A Proof of Data Availability is an interactive protocol among light clients and full nodes.

NETWORK ASSUMPTIONS:

full nodes communicate with each other, light clients communicate only with full nodes.
no honesty majority of consensus-participating nodes required
each light client is connected to at least one honest full node is on-line
[a minimum number of honest client in order to reconstruct the block is needed]

PROPERTIES:

soundness (“if an honest client accepts, a honest full nodes has the block”)
agreement (“if an honest client accepts, all the other honest clients accepts”)

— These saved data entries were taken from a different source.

When Al substituting for Be (site 1 of 2) in BeP2 in C2/c (1 in 8) is calculated with DFT (LDA), the computed widest gap in the density of states around EF is 0.762 eV and the computed electronic gap between occupied and empty levels is 0.000 eV. When InGa3P3As in Pm is calculated with DFT-PBEsol, the incompressibility is 75 GPa. We ran DFT-PBEsol on a Fe atom occupying a Ge lattice site (Fe_{Ge}) in A15 Nb3Ge (1/8 substitution) and found that its substitution energy is 1.14 eV. We ran DFT-r2SCAN on the (100) facet of PdTa3 in No. 65 (t_film = 5.2 Å) and found that its work function Φ is 3.91 eV.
Simulation summary

crystal & system & functional & remark & result \\
\hline
second intermediate in the aqueous cleavage of the B-O bond of B(OH)2-OB(OH)2 (a cluster model of B2O3) by acid hydrolysis with H3O⁺ & 3 further explicit waters, etchant at 1 mol/L, associative path; at this point: adduct & B3LYP-D4/C-PCM & - & d(B–O) for the bond to the leaving group 1.563 Å \\
reaction Mo((CH3)3CN)2(N(CH3)2)2* → Mo((CH3)3CN)2(N(CH3)2)* + N(CH3)2* on Mo(110) precovered with 4.6 O per nm² & surface cell area 1.75 nm² & harmonic transition-state theory on optB88-vdW//rev-vdW-DF2 & the same calculation in rev-vdW-DF2 missed its lab check on clean surfaces' barriers; may be too fast, as any rise to the separated fragments isn't counted & log10 of the rate constant of the forward reaction in s⁻¹ at 200 °C 7.3; log10 of the rate constant of the forward reaction in s⁻¹ at 300 °C 8.3; log10 of the rate constant of the forward reaction in s⁻¹ at 400 °C 9.1; log₁₀ of the reaction probability per gas-surface collision at 300 °C, without blocking by the layer 0.0 \\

Data availability proof using erasure codes

Solution based on erasure codes. The high-level idea is

The block producer encodes the block data of size k with an erasure code with reception efficiency q, getting E = enc(D) of size n > k and computes the MT root on E.

Note that, by definition of erasure code, we have that with q*n of data anyone can reconstruct the entire D.

Before accepting a block, the light clients download s (constant number) random components of E. If they can download all of those components and they open correctly to the MT root , then with probability 1−q^s there is actually enough data to reconstruct the whole block on the network. [Light client gossips the share to the full nodes they are connected]

Assumption: there’s enough honest light clients making sample requests so that enough share are released for reconstruction (see “selective share disclosure” attack below).

Possible research direction #1: remove/weaken this assumption?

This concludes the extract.